Failed to create pod sandbox when using several NADs using the same OVN localnet bridge mapping

XMLWordPrintable

    • Critical
    • None
    • False
    • Hide

      None

      Show
      None
    • 07/23 NAD config change doesn't take. Maybe a timing issue? Workaround is in the linked KCS. BQI:Fair

      Description of problem:
      This issue happens after some NADs using the same OVN localnet bridge mapping have been reconfigured with a different vlanID or no vlanID at all.

      Initial state (all working OK):

      • NNCP with a single OVN bridge-mapping.
      • 2 NADs in different namespaces with the same vlanID configuration and using the bridge mapping.
      • 2 VMs, each one in the NAD namespaces making use of the network. The virt-launcher pods run fine.

      After that, I stop the VMs and reconfigure the NADs removing the vlanID. When starting the VMs only one of them runs, the other one fails with a FailedCreatePodSandBox event.
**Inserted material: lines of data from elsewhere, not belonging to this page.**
Relaxed surfaces of Na9Ir8O24 (P-1)

Miller indices refer to the conventional cell with roughly a = 5.3 Å, b = 5.3 Å, c = 20.5 Å, alpha = 85.0°, beta = 92.5°, gamma = 120.0°. A slab's termination, or an adsorbate's site, needn't be the most stable one. Unless it was free, the lattice is the bulk crystal's, which may come from another functional.

A (001) slab (8 Ir, 9 Na and 24 O atoms, net moment 5.5 μB), relaxed in r2SCAN with the first 20 atoms held:
41
Lattice="5.3228 0 0 2.6556 4.6134 0 0 0 34.3839" pbc="T T F"
Na 6.2 4.612 6.436
O 4.589 1.841 7.161
O 1.947 2.785 7.162
O 4.083 4.601 7.162
Ir 6.203 1.537 8.214
Ir 3.541 3.075 8.255
O 0.294 0.018 9.305
O 2.489 1.786 9.305
O 5.183 2.806 9.306
Na 3.543 0 10.372
Na 6.205 1.537 11.248
O 4.114 1.507 12.291
O 7.22 3.365 12.29
O 4.61 4.355 12.291
Ir 3.54 3.075 13.322
Ir 3.546 0 13.403
O 2.971 1.567 14.433
O 5.132 3.333 14.433
O 2.521 4.323 14.434
Na 6.203 1.538 15.46
Na 3.541 3.078 16.365
O 1.884 0.24 17.403
O 4.575 1.322 17.407
O 6.825 3.061 17.403
Ir 3.539 0.003 18.419
Ir 6.205 1.545 18.462
O 5.223 0.138 19.517
O 2.573 1.37 19.531
O 5.5 3.093 19.531
Na 4.423 1.538 21.048
Na 4.304 4.54 21.044
Na 1.882 3.147 21.05
O 6.286 1.681 22.561
O 3.611 2.944 22.578
O 6.026 4.608 22.563
Ir 2.65 1.528 23.651
Ir 5.316 3.07 23.651
O 4.28 1.785 24.683
O 6.94 2.815 24.688
O 4.715 4.607 24.688
Na 7.97 4.608 25.404

A (001) slab with O added as an adsorbate (24 Ir, 27 Na and 73 O atoms, net moment 16.3 μB), relaxed in r2SCAN with the first 63 atoms held:
124
Lattice="7.9784 4.6134 0 -7.99 4.6134 0 0 0 34.3839" pbc="T T F"
Na -2.676 4.608 6.48
Na 2.646 4.608 6.48
Na 7.969 4.608 6.48
O -1.043 1.784 7.201
O -3.706 2.816 7.196
O 1.617 2.816 7.196
O -5.932 4.607 7.196
O -0.609 4.607 7.196
O 4.713 4.607 7.196
O -3.711 6.397 7.201
O 1.612 6.397 7.201
O -1.05 7.429 7.196
Ir -0.008 3.07 8.233
Ir -5.341 6.141 8.233
Ir -0.018 6.141 8.233
Ir 5.304 6.141 8.233
Ir -2.675 7.683 8.233
Ir 2.648 7.683 8.233
O 0.963 1.682 9.324
O -1.712 2.942 9.307
O 3.61 2.942 9.307
O -4.623 4.608 9.322
O 0.7 4.608 9.322
O 6.023 4.608 9.322
O -1.704 6.296 9.324
O 3.619 6.296 9.324
O 0.943 7.555 9.307
Na -0.898 1.537 10.838
Na -3.441 3.15 10.834
Na 1.882 3.15 10.834
Na -6.345 4.537 10.842
Na -1.022 4.537 10.842
Na 4.301 4.537 10.842
Na -3.565 6.15 10.838
Na 1.758 6.15 10.838
Na -0.786 7.764 10.834
O -0.1 0.14 12.37
O -5.142 3.094 12.356
O 0.18 3.094 12.356
O -2.767 4.753 12.37
O 2.556 4.753 12.37
O -5.421 5.981 12.352
O -0.098 5.981 12.352
O 5.225 5.981 12.352
O -2.487 7.707 12.356
Ir 0.881 1.547 13.424
Ir -1.786 6.16 13.424
Ir 3.537 6.16 13.424
Ir -4.452 4.618 13.466
Ir 0.87 4.618 13.466
Ir 6.193 4.618 13.466
O -0.746 1.319 14.477
O -3.824 3.064 14.481
O 1.499 3.064 14.481
O -6.106 4.857 14.481
O -0.783 4.857 14.481
O 4.54 4.857 14.481
O -3.413 5.932 14.477
O 1.91 5.932 14.477
O -1.168 7.677 14.481
Na -1.782 3.078 15.516
Na 3.541 3.078 15.516
Na 0.874 7.691 15.516
Na 0.885 1.539 16.427
Na -1.787 6.153 16.423
Na 3.537 6.153 16.424
O -0.191 3.333 17.447
O 2.523 4.325 17.446
O -2.352 1.569 17.451
O -5.508 3.334 17.455
O 5.136 3.333 17.456
O -2.8 4.331 17.458
O -5.015 6.181 17.453
O 0.301 6.184 17.451
O -0.143 8.942 17.452
Ir -4.442 4.616 18.488
Ir 0.879 4.614 18.475
Ir 6.204 4.617 18.482
Ir -1.779 3.076 18.562
Ir 3.541 3.077 18.563
Ir 0.875 7.692 18.562
O -1.196 1.512 19.594
O -3.418 3.369 19.599
O 1.893 3.36 19.587
O -0.704 4.347 19.596
O -6.04 4.363 19.591
O 4.608 4.366 19.588
O -3.876 6.124 19.597
O 1.441 6.119 19.586
O -0.766 7.987 19.598
Na -1.771 6.147 20.603
Na 3.518 6.163 20.591
Na 0.896 1.531 20.675
Na 0.859 4.558 21.525
Na 6.214 4.632 21.504
Na -4.408 4.648 21.553
O 2.513 7.377 22.403
O 2.468 1.875 22.52
O -2.272 4.657 22.529
O 2.996 4.655 22.519
O -0.149 6.43 22.521
O -2.801 7.408 22.486
O -2.72 1.77 22.674
O -7.737 4.709 22.657
O -0.126 2.819 22.831
Ir 0.928 7.663 23.545
Ir 3.583 3.095 23.58
Ir -1.77 6.19 23.621
Ir 3.51 6.171 23.6
Ir -1.833 3.117 23.736
Ir 0.964 1.5 23.778
O -3.641 2.997 24.556
O -6.246 4.464 24.555
O 1.863 6.336 24.598
O 4.078 4.615 24.677
O -3.345 6.524 24.713
O -0.692 7.415 24.66
O 2.042 2.758 24.756
O -1.287 4.657 24.759
O -0.206 1.309 25.305
O -1.453 1.997 25.269
Na 0.859 4.55 25.423
Na 6.061 4.36 25.59
Na -4.349 4.778 25.618

A (001) slab with O added as an adsorbate (24 Ir, 27 Na and 73 O atoms, net moment 14.7 μB), relaxed in r2SCAN with the first 60 atoms held:
124
Lattice="7.9784 4.6134 0 -7.99 4.6134 0 0 0 34.3839" pbc="T T F"
Na -4.445 4.612 6.436
Na 0.877 4.612 6.436
Na 6.2 4.612 6.436
O -0.734 1.841 7.161
O -3.376 2.785 7.162
O 1.947 2.785 7.162
O -6.563 4.601 7.162
O -1.24 4.601 7.162
O 4.083 4.601 7.162
O -3.401 6.454 7.161
O 1.921 6.454 7.161
O -0.72 7.398 7.162
Ir 0.88 1.537 8.214
Ir -1.787 6.15 8.214
Ir 3.535 6.15 8.214
Ir -1.782 3.075 8.255
Ir 3.541 3.075 8.255
Ir 0.874 7.689 8.255
O -2.834 1.786 9.305
O 2.489 1.786 9.305
O -0.14 2.806 9.306
O -7.696 4.632 9.305
O -2.373 4.632 9.305
O 2.95 4.632 9.305
O -0.178 6.399 9.305
O -2.807 7.419 9.306
O 2.515 7.419 9.306
Na -4.447 4.613 10.372
Na 0.876 4.613 10.372
Na 6.198 4.613 10.372
Na 0.882 1.537 11.248
Na -1.785 6.15 11.248
Na 3.538 6.15 11.248
O -1.209 1.507 12.291
O -3.426 3.365 12.29
O 1.897 3.365 12.29
O -6.036 4.355 12.291
O -0.713 4.355 12.291
O 4.61 4.355 12.291
O -3.876 6.121 12.291
O 1.447 6.121 12.291
O -0.77 7.979 12.29
Ir -1.783 3.075 13.322
Ir 3.54 3.075 13.322
Ir 0.873 7.688 13.322
Ir -4.444 4.613 13.403
Ir 0.878 4.613 13.403
Ir 6.201 4.613 13.403
O -2.351 1.567 14.433
O -5.514 3.333 14.433
O -0.191 3.333 14.433
O 5.132 3.333 14.433
O -2.802 4.323 14.434
O 2.521 4.323 14.434
O -5.019 6.18 14.433
O 0.304 6.18 14.433
O -0.147 8.937 14.434
Na 0.881 1.538 15.46
Na -1.787 6.151 15.46
Na 3.536 6.151 15.46
Na -1.78 3.077 16.367
Na 3.543 3.078 16.367
Na 0.875 7.691 16.368
O -0.743 1.323 17.408
O -3.818 3.062 17.405
O 1.506 3.063 17.405
O -6.102 4.853 17.403
O -0.78 4.852 17.406
O 4.543 4.854 17.403
O -3.414 5.935 17.408
O 1.909 5.935 17.408
O -1.164 7.674 17.402
Ir -4.449 4.615 18.42
Ir 0.874 4.616 18.421
Ir 6.199 4.615 18.417
Ir 0.887 1.545 18.463
Ir -1.784 6.157 18.462
Ir 3.54 6.157 18.463
O -0.094 0.134 19.515
O -5.146 3.091 19.531
O 0.184 3.093 19.536
O -2.766 4.75 19.519
O 2.559 4.751 19.519
O -5.413 5.987 19.534
O -0.093 5.986 19.531
O 5.234 5.984 19.531
O -2.49 7.705 19.53
Na -0.891 1.545 21.028
Na -3.438 3.132 21.042
Na -6.338 4.537 21.033
Na -1.02 4.54 21.041
Na 4.315 4.538 21.04
Na -3.57 6.154 21.046
Na 1.748 6.152 21.044
Na -0.785 7.759 21.038
Na 1.89 3.16 21.063
O -4.634 4.594 22.544
O 0.979 1.731 22.598
O -1.698 2.912 22.564
O 3.643 2.948 22.589
O 0.663 4.626 22.565
O 6.03 4.634 22.58
O -1.693 6.323 22.57
O 3.618 6.285 22.555
O 0.936 7.56 22.571
Ir -0.038 3.07 23.654
Ir 5.318 3.092 23.669
Ir -5.3 6.1 23.657
Ir 5.294 6.133 23.659
Ir -0.024 6.171 23.657
Ir 2.642 7.662 23.655
O -1.089 1.842 24.721
O -3.701 2.833 24.678
O 1.618 2.809 24.746
O -5.943 4.582 24.682
O -0.601 4.634 24.672
O 4.656 4.598 24.705
O -3.662 6.346 24.667
O 1.636 6.348 24.671
O -1.014 7.505 24.693
Na -2.642 4.578 25.518
Na 0.041 0.142 25.602
Na 2.638 4.615 25.698
O 1.479 2.587 26.11

A (001) slab (24 Ir, 27 Na and 72 O atoms, net moment 16.3 μB), relaxed in r2SCAN with the first 63 atoms held:
123
Lattice="7.9784 4.6134 0 -7.99 4.6134 0 0 0 34.3839" pbc="T T F"
Na -2.676 4.608 6.48
Na 2.646 4.608 6.48
Na 7.969 4.608 6.48
O -1.043 1.784 7.201
O -3.706 2.816 7.196
O 1.617 2.816 7.196
O -5.932 4.607 7.196
O -0.609 4.607 7.196
O 4.713 4.607 7.196
O -3.711 6.397 7.201
O 1.612 6.397 7.201
O -1.05 7.429 7.196
Ir -0.008 3.07 8.233
Ir -5.341 6.141 8.233
Ir -0.018 6.141 8.233
Ir 5.304 6.141 8.233
Ir -2.675 7.683 8.233
Ir 2.648 7.683 8.233
O 0.963 1.682 9.324
O -1.712 2.942 9.307
O 3.61 2.942 9.307
O -4.623 4.608 9.322
O 0.7 4.608 9.322
O 6.023 4.608 9.322
O -1.704 6.296 9.324
O 3.619 6.296 9.324
O 0.943 7.555 9.307
Na -0.898 1.537 10.838
Na -3.441 3.15 10.834
Na 1.882 3.15 10.834
Na -6.345 4.537 10.842
Na -1.022 4.537 10.842
Na 4.301 4.537 10.842
Na -3.565 6.15 10.838
Na 1.758 6.15 10.838
Na -0.786 7.764 10.834
O -0.1 0.14 12.37
O -5.142 3.094 12.356
O 0.18 3.094 12.356
O -2.767 4.753 12.37
O 2.556 4.753 12.37
O -5.421 5.981 12.352
O -0.098 5.981 12.352
O 5.225 5.981 12.352
O -2.487 7.707 12.356
Ir 0.881 1.547 13.424
Ir -1.786 6.16 13.424
Ir 3.537 6.16 13.424
Ir -4.452 4.618 13.466
Ir 0.87 4.618 13.466
Ir 6.193 4.618 13.466
O -0.746 1.319 14.477
O -3.824 3.064 14.481
O 1.499 3.064 14.481
O -6.106 4.857 14.481
O -0.783 4.857 14.481
O 4.54 4.857 14.481
O -3.413 5.932 14.477
O 1.91 5.932 14.477
O -1.168 7.677 14.481
Na -1.782 3.078 15.516
Na 3.541 3.078 15.516
Na 0.874 7.691 15.516
Na 0.88 1.538 16.425
Na -1.787 6.151 16.425
Na 3.536 6.152 16.425
O -2.353 1.567 17.45
O -5.515 3.332 17.451
O -0.192 3.333 17.451
O 5.13 3.333 17.451
O -2.803 4.325 17.451
O 2.52 4.326 17.451
O -5.02 6.18 17.45
O 0.303 6.18 17.45
O -0.147 8.939 17.452
Ir -4.446 4.614 18.479
Ir 0.877 4.614 18.48
Ir 6.2 4.614 18.48
Ir -1.784 3.075 18.562
Ir 3.539 3.075 18.562
Ir 0.872 7.688 18.562
O -1.206 1.508 19.592
O -3.429 3.361 19.591
O 1.894 3.361 19.591
O -6.038 4.359 19.591
O -0.716 4.359 19.591
O 4.608 4.359 19.592
O -3.874 6.121 19.592
O 1.449 6.122 19.593
O -0.773 7.975 19.592
Na 0.881 1.536 20.642
Na -1.787 6.151 20.642
Na 3.536 6.151 20.642
Na -4.449 4.613 21.497
Na 0.873 4.612 21.494
Na 6.196 4.613 21.493
O -2.835 1.783 22.575
O 2.486 1.783 22.575
O -0.142 2.808 22.575
O -7.701 4.63 22.574
O -2.378 4.632 22.574
O 2.944 4.631 22.575
O -0.179 6.396 22.576
O -2.809 7.421 22.575
O 2.514 7.42 22.575
Ir -1.785 3.075 23.623
Ir 3.537 3.076 23.623
Ir 0.87 7.688 23.624
Ir 0.876 1.535 23.665
Ir -1.792 6.149 23.665
Ir 3.532 6.151 23.665
O -0.737 1.84 24.718
O -3.379 2.785 24.716
O 1.945 2.785 24.716
O -6.567 4.601 24.719
O -1.244 4.599 24.718
O 4.079 4.601 24.718
O -3.404 6.453 24.718
O 1.918 6.454 24.718
O -0.724 7.398 24.717
Na -4.449 4.612 25.444
Na 0.874 4.611 25.441
Na 6.197 4.611 25.441

A (001) slab with O2H added as an adsorbate (1 H, 24 Ir, 27 Na and 74 O atoms, net moment 15.6 μB), relaxed in r2SCAN with the first 60 atoms held:
126
Lattice="7.9784 4.6134 0 -7.99 4.6134 0 0 0 34.3839" pbc="T T F"
Na -4.445 4.612 6.436
Na 0.877 4.612 6.436
Na 6.2 4.612 6.436
O -0.734 1.841 7.161
O -3.376 2.785 7.162
O 1.947 2.785 7.162
O -6.563 4.601 7.162
O -1.24 4.601 7.162
O 4.083 4.601 7.162
O -3.401 6.454 7.161
O 1.921 6.454 7.161
O -0.72 7.398 7.162
Ir 0.88 1.537 8.214
Ir -1.787 6.15 8.214
Ir 3.535 6.15 8.214
Ir -1.782 3.075 8.255
Ir 3.541 3.075 8.255
Ir 0.874 7.689 8.255
O -2.834 1.786 9.305
O 2.489 1.786 9.305
O -0.14 2.806 9.306
O -7.696 4.632 9.305
O -2.373 4.632 9.305
O 2.95 4.632 9.305
O -0.178 6.399 9.305
O -2.807 7.419 9.306
O 2.515 7.419 9.306
Na -4.447 4.613 10.372
Na 0.876 4.613 10.372
Na 6.198 4.613 10.372
Na 0.882 1.537 11.248
Na -1.785 6.15 11.248
Na 3.538 6.15 11.248
O -1.209 1.507 12.291
O -3.426 3.365 12.29
O 1.897 3.365 12.29
O -6.036 4.355 12.291
O -0.713 4.355 12.291
O 4.61 4.355 12.291
O -3.876 6.121 12.291
O 1.447 6.121 12.291
O -0.77 7.979 12.29
Ir -1.783 3.075 13.322
Ir 3.54 3.075 13.322
Ir 0.873 7.688 13.322
Ir -4.444 4.613 13.403
Ir 0.878 4.613 13.403
Ir 6.201 4.613 13.403
O -2.351 1.567 14.433
O -5.514 3.333 14.433
O -0.191 3.333 14.433
O 5.132 3.333 14.433
O -2.802 4.323 14.434
O 2.521 4.323 14.434
O -5.019 6.18 14.433
O 0.304 6.18 14.433
O -0.147 8.937 14.434
Na 0.881 1.538 15.46
Na -1.787 6.151 15.46
Na 3.536 6.151 15.46
Na -1.781 3.078 16.367
Na 3.542 3.078 16.367
Na 0.875 7.691 16.367
O -0.746 1.322 17.407
O -3.82 3.063 17.404
O 1.503 3.063 17.404
O -6.104 4.855 17.404
O -0.78 4.855 17.403
O 4.542 4.855 17.403
O -3.414 5.935 17.408
O 1.91 5.936 17.408
O -1.165 7.676 17.403
Ir -4.45 4.617 18.42
Ir 0.874 4.617 18.419
Ir 6.196 4.617 18.418
Ir 0.883 1.545 18.463
Ir -1.783 6.158 18.462
Ir 3.54 6.159 18.463
O -0.1 0.138 19.516
O -5.143 3.093 19.532
O 0.18 3.094 19.531
O -2.764 4.751 19.516
O 2.559 4.752 19.517
O -5.416 5.984 19.533
O -0.091 5.985 19.531
O 5.231 5.985 19.531
O -2.489 7.707 19.53
Na -0.9 1.541 21.046
Na 1.887 3.148 21.048
Na -3.435 3.151 21.049
Na -6.349 4.541 21.042
Na -1.016 4.543 21.046
Na 4.312 4.543 21.047
Na -3.562 6.149 21.048
Na 1.761 6.152 21.048
Na -0.786 7.759 21.049
O 0.96 1.699 22.565
O -1.7 2.939 22.581
O 3.63 2.94 22.574
O -4.65 4.61 22.557
O 0.694 4.614 22.56
O 6.024 4.612 22.576
O -1.696 6.306 22.563
O 3.644 6.308 22.559
O 0.943 7.546 22.581
Ir 2.654 1.547 23.637
Ir 2.657 7.673 23.639
Ir -0.003 3.078 23.657
Ir -0.015 6.146 23.657
Ir 5.319 6.144 23.663
Ir -2.665 7.685 23.663
O -1.023 1.776 24.689
O -3.692 2.849 24.672
O 1.641 2.856 24.667
O -5.983 4.612 24.701
O -0.637 4.612 24.682
O 4.712 4.608 24.696
O -3.697 6.364 24.666
O 1.635 6.369 24.661
O -1.029 7.45 24.69
Na 2.664 4.614 25.543
Na -2.666 4.608 25.606
Na 7.92 4.611 25.697
H -5.493 4.626 25.942
O -5.251 4.626 27.014
O -6.445 4.602 27.579

A (001) slab with O2H added as an adsorbate (1 H, 24 Ir, 27 Na and 74 O atoms, net moment 14.3 μB), relaxed in r2SCAN with the first 60 atoms held:
126
Lattice="7.9784 4.6134 0 -7.99 4.6134 0 0 0 34.3839" pbc="T T F"
Na -4.445 4.612 6.436
Na 0.877 4.612 6.436
Na 6.2 4.612 6.436
O -0.734 1.841 7.161
O -3.376 2.785 7.162
O 1.947 2.785 7.162
O -6.563 4.601 7.162
O -1.24 4.601 7.162
O 4.083 4.601 7.162
O -3.401 6.454 7.161
O 1.921 6.454 7.161
O -0.72 7.398 7.162
Ir 0.88 1.537 8.214
Ir -1.787 6.15 8.214
Ir 3.535 6.15 8.214
Ir -1.782 3.075 8.255
Ir 3.541 3.075 8.255
Ir 0.874 7.689 8.255
O -2.834 1.786 9.305
O 2.489 1.786 9.305
O -0.14 2.806 9.306
O -7.696 4.632 9.305
O -2.373 4.632 9.305
O 2.95 4.632 9.305
O -0.178 6.399 9.305
O -2.807 7.419 9.306
O 2.515 7.419 9.306
Na -4.447 4.613 10.372
Na 0.876 4.613 10.372
Na 6.198 4.613 10.372
Na 0.882 1.537 11.248
Na -1.785 6.15 11.248
Na 3.538 6.15 11.248
O -1.209 1.507 12.291
O -3.426 3.365 12.29
O 1.897 3.365 12.29
O -6.036 4.355 12.291
O -0.713 4.355 12.291
O 4.61 4.355 12.291
O -3.876 6.121 12.291
O 1.447 6.121 12.291
O -0.77 7.979 12.29
Ir -1.783 3.075 13.322
Ir 3.54 3.075 13.322
Ir 0.873 7.688 13.322
Ir -4.444 4.613 13.403
Ir 0.878 4.613 13.403
Ir 6.201 4.613 13.403
O -2.351 1.567 14.433
O -5.514 3.333 14.433
O -0.191 3.333 14.433
O 5.132 3.333 14.433
O -2.802 4.323 14.434
O 2.521 4.323 14.434
O -5.019 6.18 14.433
O 0.304 6.18 14.433
O -0.147 8.937 14.434
Na 0.881 1.538 15.46
Na -1.787 6.151 15.46
Na 3.536 6.151 15.46
Na -1.781 3.075 16.367
Na 3.542 3.076 16.367
Na 0.875 7.689 16.367
O -0.745 1.321 17.409
O -3.82 3.06 17.403
O 1.505 3.061 17.405
O -0.781 4.85 17.405
O -6.105 4.852 17.405
O 4.543 4.853 17.402
O -3.415 5.933 17.406
O 1.909 5.934 17.408
O -1.163 7.672 17.404
Ir -4.451 4.614 18.419
Ir 0.875 4.615 18.42
Ir 6.197 4.612 18.418
Ir 0.884 1.544 18.464
Ir -1.785 6.153 18.462
Ir 3.541 6.156 18.462
O -0.097 0.133 19.518
O -5.147 3.09 19.532
O 0.181 3.091 19.537
O -2.766 4.745 19.517
O 2.561 4.752 19.517
O -5.415 5.984 19.533
O -0.091 5.983 19.533
O 5.232 5.983 19.532
O -2.491 7.702 19.528
Na -0.904 1.537 21.034
Na 1.896 3.165 21.049
Na -6.34 4.533 21.031
Na -1.018 4.535 21.04
Na 4.318 4.534 21.043
Na -3.577 6.144 21.044
Na 1.755 6.155 21.042
Na -0.783 7.748 21.039
Na -3.45 3.136 21.053
O -1.711 6.295 22.547
O 0.997 1.74 22.585
O -1.726 2.924 22.565
O 3.627 2.942 22.575
O -4.645 4.585 22.558
O 0.702 4.641 22.563
O 6.044 4.594 22.562
O 3.61 6.275 22.584
O 0.952 7.557 22.59
Ir -0.062 3.076 23.638
Ir -5.338 6.099 23.636
Ir -0.017 6.136 23.648
Ir -2.672 7.673 23.64
Ir 5.301 6.119 23.663
Ir 2.639 7.66 23.669
O -1.02 1.745 24.687
O -3.706 2.803 24.706
O -5.912 4.597 24.718
O -0.691 4.598 24.652
O 4.699 4.579 24.689
O -3.713 6.393 24.651
O 1.592 6.365 24.715
O -1.047 7.431 24.685
O 1.67 2.931 24.768
Na -2.726 4.611 25.504
Na -0.016 9.17 25.519
H 1.426 2.516 25.617
Na 2.734 4.74 25.689
O 1.37 2.375 27.471
O 2.012 3.431 27.694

      Version-Release number of selected component (if applicable):
      OCP 4.15.20
      OCP Virt 4.15.2
      OVN-Kubernetes

      How reproducible:

      Most of the times, but not always.

      Steps to Reproduce:

      1. Create 2 namespaces: test1 and test2

      2. Create a NNCP with a bridge mapping using br-ex:

      spec:
        desiredState:
          ovn:
            bridge-mappings:
            - bridge: br-ex
              localnet: localnet-test-1
              state: present
        nodeSelector:
          node-role.kubernetes.io/worker: ""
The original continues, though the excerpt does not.